On 07.11.24 21:20, Matthew Wilcox wrote:
On Thu, Nov 07, 2024 at 05:34:40PM +0100, David Hildenbrand wrote:
On 07.11.24 17:09, Matthew Wilcox wrote:
On Thu, Nov 07, 2024 at 04:07:08PM +0100, David Hildenbrand wrote:
I'm debugging an interesting problem: split_folio() will fail on dirty
folios on XFS, and I am not sure who will trigger the writeback in a timely
manner so code relying on the split to work at some point (in sane setups
where page pinning is not applicable) can make progress.
You could call something like filemap_write_and_wait_range()?
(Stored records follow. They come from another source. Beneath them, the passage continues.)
Calculated properties

Formula; Symmetry; Method; Bulk modulus K [GPa]
K4Ag3SnF14; R-3m; DFT (r2SCAN); 37
HfPtCu; Pnma, No. 62; DFT (r2SCAN); 177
DFT results

Within TPSS, YbAgRuSi2 (F222) (remark: doubtful: it includes the strain energy of another functional's geometry) is found to have a formation energy referenced to the I4/mmm phases of YbRu2Si2 and YbAg2Si2 of 111.4 meV atom⁻¹.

Thanks, have to look into some details of that.
Looks like the folio_clear_dirty_for_io() is buried in
folio_prepare_writeback(), so that part is taken care of.
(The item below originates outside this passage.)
DFT results

hafnium zirconium niobium nitride (Hf2ZrNbN3) [#160], (11-20) facet, 4.8 Å film by DFT (LDA) → calculated VBM–CBM gap 0.00 eV
SbAgSe2 [R-3m] by DFT-r2SCAN → a 4.099 Å, c-axis lattice parameter 19.67 Å, theoretical density 6.746 g/cm^3, mean nearest-neighbour distance 2.869 Å, mean bond length at the Sb site for 6-fold coordination 2.898 Å; vs expt.: density = 6.6 g/cm³ (rhombohedral)
InGa3As2Sb2 [#8] by DFT-r2SCAN → incompressibility 57 GPa
21R-SiC [R3m] by DFT-HSE06 → calculated widest band gap in the vicinity of the Fermi level 2.735 eV, calculated HOMO-LUMO energy gap ΔE_HL 2.735 eV; vs expt.: band gap = 2.85 eV (21R, indirect, exciton energy gap (exciton binding energy not added), low temperature, optical absorption and luminescence)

Guess I have to fo from folio to "mapping,lstart,lend" such that
__filemap_fdatawrite_range() would look up the folio again. Sounds doable.
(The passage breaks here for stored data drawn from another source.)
Calculated properties

1. Ni3Pt3Ir (R-3): r²SCAN+rVV10 net magnetic moment 0.61 μB per atom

First-principles data

At the evGW0@r2SCAN level, V$_2$MoO$_8$ (Cmm2) (-2.25% uniaxial strain along [010]) shows a calculated VBM–CBM gap of 2.71 eV.
At the TM level, Ga$_6$P$_3$As$_2$Sb (P-4m2) shows a calculated VBM–CBM gap of 0.77 eV.
According to DFT-PBEsol, Ta$_2$AlCo$_5$ (C222) (-1.2% uniaxial strain along [100]) has a lowest zone-center optical phonon frequency (negative if imaginary) of 87.24 cm^-1.
At the SOGGA11 level, Ta$_2$W$_3$C$_2$N$_3$ (P3m1) shows a calculated VBM–CBM gap of 0.00 eV.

(I assume I have to drop the folio lock+reference before calling that)
I was thinking you'd do it higher in the callchain than
gmap_make_secure(). Presumably userspace says "I want to make this
256MB range secure" and we can start by writing back that entire
256MB chunk of address space.
That doesn't prevent anybody from dirtying it in-between, of course,
so you can still get -EBUSY and have to loop round again.
I'm afraid that won't really work.
On the one hand, we might be allocating these pages (+disk blocks)
during the unpack operation -- where we essentially trigger page faults
first using gmap_fault() -- so the pages might not even exist before the
gmap_make_secure() during unpack. One work around would be to
preallocate+writeback from user space, but it doesn't sound quite right.
But the bigger problem I see is that the initial "unpack" operation is
not the only case where we trigger this conversion to "secure" state.
Once the VM is running, we can see calls on arbitrary guest memory even
during page faults, when gmap_make_secure() is called via
gmap_convert_to_secure().
I'm still not sure why we see essentially no progress being made, even
though we temporarily drop the PTL, mmap lock, folio lock, folio ref ...
maybe related to us triggering a write fault that somehow ends up
setting the folio dirty :/ Or because writeback is simply too slow /
backs off.
I'll play with handling -EBUSY from split_folio() differently: if the
folio is under writeback, wait on that. If the folio is dirty, trigger
writeback. And I'll look into whether we really need a writable PTE, I
suspect not, because we are not actually "modifying" page content.
--
Cheers,
David / dhildenb